NMR Studies of the Species Present in Cross-Coupling Catalysis Systems Involving Pd(η3-1-Ph-C3H4)(η5-C5H5) and [Pd(η3-1-Ph-C3H4)Cl]2 Activated by PBu3t, XPhos, and Mor-Dalphos: Nonexistence of Pd(XPhos)n and Pd(Mor-Dalphos)n (n=1, 2) at Moderate Temperatures

The compounds Pd(eta(3)-1-Ph-C3H4)(eta(5)-C5H3) (I), Pd-2(dba)(3) (II), Pd(OAc)(2) (III), and [Pd(eta(3)-1-Ph-C3H4)Cl](2) (IV) are frequently utilized as catalyst precursors for a variety of cross-coupling processes, including Suzuki-Miyaura, Heck-Mizoroki, Sonogashira, and Buchwald-Hartwig reactions. In the preceding paper in this issue, we assess and compare catalyst systems based on I-IV activated with PBu3t, XPhos, and/or Mor-Dalphos for the prototypical Buchwald-Hartwig amination reactions of 4-bromo- and 4-chloroanisole with morpholine, noting several apparent incongruities which seem to indicate mechanistic dissimilarities for various reactant/precatalyst combinations. In this paper we investigate by NMR spectroscopy the solution chemistry of I and IV with PBu3t, XPhos, and Mor-Dalphos, noting similarities and differences in the respective abilities of these precursor-ligand combinations to generate palladium(0) catalyst systems.

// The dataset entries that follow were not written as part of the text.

Relaxed structures from a DFT study of Ga on Hf's site next to Si on Hf's site in HfZrO4 (Pc); polar orthorhombic phase, Hf and Zr in alternate (001) planes

They can include metastable forms, forms that only their symmetry keeps from distorting, and reference structures, such as a clean host or a free molecule. Many lattices were held, and may come from another functional. Learned potentials proposed many of the starting structures, and made any amorphous part.

A supercell with the defect (1 Ga, 22 Hf, 96 O, 1 Si and 24 Zr atoms, charge -1), relaxed in r2SCAN:
144
Lattice="-5.2731 -10.1022 5.0861 -5.25 5.0511 -10.1482 5.2808 -5.0511 -10.1641" pbc="T T T"
Zr -0.119 -1.148 -17.813
O -1.398 0.181 -16.552
O -1.434 -4.875 -16.458
O -0.705 -2.195 -15.975
Hf -2.432 -1.15 -15.254
Hf -2.434 -6.237 -15.189
Hf 0.184 -3.858 -15.225
Ga -4.86 -8.932 -15.053
O -3.804 -0.171 -13.969
O -1.176 0.202 -14.003
O -3.752 -5.204 -13.919
O -1.144 -4.857 -13.928
O -1.912 -2.173 -13.463
O -4.516 -7.886 -13.419
O -1.893 -7.217 -13.413
O 0.731 -2.867 -13.448
O -4.483 -2.811 -13.407
Zr 2.511 -3.905 -12.751
Zr -2.75 -8.901 -12.654
Zr -5.374 -6.189 -12.677
Zr -0.124 -6.229 -12.655
Zr -0.149 -1.169 -12.713
Zr -2.79 1.196 -12.693
Zr -2.723 -3.838 -12.644
O 3.673 -5.078 -11.575
O -4.041 -10.277 -11.396
O -4.058 -5.223 -11.377
O 1.153 -5.128 -11.391
O -1.436 -4.877 -11.36
O -4.082 -0.167 -11.395
O -1.514 0.155 -11.421
O -1.41 -9.9 -11.322
O -6.043 -7.302 -10.988
O -3.368 -7.872 -10.891
O -0.727 -7.259 -10.856
O -3.362 -2.846 -10.862
O 2.007 -2.728 -10.899
O -0.72 -2.205 -10.906
O -3.38 2.232 -10.893
O -5.984 -2.198 -10.848
Hf -5.069 -8.915 -10.16
Hf 2.81 -6.223 -10.16
Hf -2.486 -1.165 -10.153
Hf -2.448 -11.298 -10.125
Hf 0.172 -8.934 -10.113
Hf -2.452 -6.247 -10.1
Hf -5.097 -3.874 -10.122
Hf 0.165 -3.831 -10.115
Hf -5.106 1.169 -10.135
O 4.159 -4.836 -9.015
O -3.798 -10.288 -8.895
O -3.799 -5.209 -8.857
O 1.493 -5.195 -8.883
O -1.154 -4.871 -8.865
O -3.849 -0.198 -8.874
O -6.471 0.194 -8.854
O -1.263 0.209 -8.903
O -6.435 -4.885 -8.848
O -1.164 -9.904 -8.726
O -1.881 -12.33 -8.404
O -4.514 -7.899 -8.396
O 0.747 -7.895 -8.376
O -7.16 -7.248 -8.369
O 3.357 -7.216 -8.352
O -1.898 -2.191 -8.387
O -4.549 2.19 -8.362
O -1.928 -7.254 -8.33
O -4.551 -2.867 -8.329
O 0.74 -2.869 -8.347
O -7.187 -2.189 -8.331
Zr 2.524 -3.821 -7.668
Zr -0.12 -1.138 -7.669
Zr -0.127 -11.36 -7.586
Zr 2.479 -8.897 -7.594
Zr -5.396 -6.253 -7.584
Zr -0.155 -6.256 -7.602
Zr -8.063 -3.865 -7.55
Zr -2.765 -3.848 -7.586
Zr -5.424 -1.186 -7.591
Zr -2.793 1.19 -7.615
Zr -2.813 -8.993 -7.491
O -4.287 -10.077 -6.464
O -1.391 0.192 -6.361
O 1.105 -10.253 -6.285
O -4.048 -5.236 -6.299
O 1.226 -5.228 -6.347
O -6.686 -4.867 -6.291
O -1.409 -4.911 -6.311
O -4.051 -0.166 -6.324
O -9.377 -5.176 -6.249
O -1.714 -10.514 -6.132
O -0.659 -12.679 -5.865
O -0.782 -7.391 -5.868
O 1.922 -2.842 -5.861
O -0.727 -2.219 -5.851
O -3.363 -7.892 -5.773
O 1.91 -7.879 -5.799
O -6.016 -7.253 -5.807
O -8.598 -2.819 -5.779
O -3.359 -2.846 -5.804
O -5.975 -2.192 -5.772
O -3.354 2.206 -5.797
Si -2.014 -11.93 -5.259
Hf 0.184 -3.858 -5.088
Hf -2.424 -1.178 -5.095
Hf -5.12 -8.935 -5.04
Hf 0.211 -8.892 -4.952
Hf -7.731 -6.225 -5.049
Hf -2.468 -6.231 -5.044
Hf -5.087 -3.871 -5.048
O -1.173 0.177 -3.855
O -3.939 -10.236 -3.784
O -9.045 -5.221 -3.751
O -3.808 -5.207 -3.787
O -6.441 -4.854 -3.76
O -1.177 -4.868 -3.809
O -3.814 -0.211 -3.811
O -1.089 -9.791 -3.676
O -1.907 -12.218 -3.621
O -4.54 -7.856 -3.282
O -7.195 -7.219 -3.259
O -1.915 -7.224 -3.278
O -4.564 -2.864 -3.262
O 0.707 -2.849 -3.312
O -1.913 -2.209 -3.338
Zr -2.79 -8.98 -2.599
Zr -5.403 -6.232 -2.502
Zr -0.174 -6.219 -2.519
Zr -2.779 -3.836 -2.521
Zr -0.16 -1.156 -2.493
O -4.038 -10.308 -1.227
O -1.441 -9.934 -1.21
O -4.064 -5.224 -1.211
O -1.452 -4.882 -1.236
O -3.362 -7.902 -0.751
O -5.992 -7.251 -0.719
O -3.413 -2.817 -0.744
O -0.764 -2.256 -0.737
Hf -2.473 -11.275 0.024
Hf -5.074 -8.926 -0.013
Hf -2.484 -6.25 0.017
O -3.823 -10.286 1.311
O -3.838 -5.244 1.313
O -4.539 -7.915 1.758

We find inter alia that steric requirements prevent Xphos and Mor-Dalphos from forming 2:1 palladium(0) complexes and, surprisingly, that 1:1 palladium(0) complexes of Xphos and Mor-Dalphos are unstable with respect to dissociation to free ligand and palladium metal. In other words, these two ligands and, by implication, other sterically demanding phosphine ligands do not form palladium(0) compounds.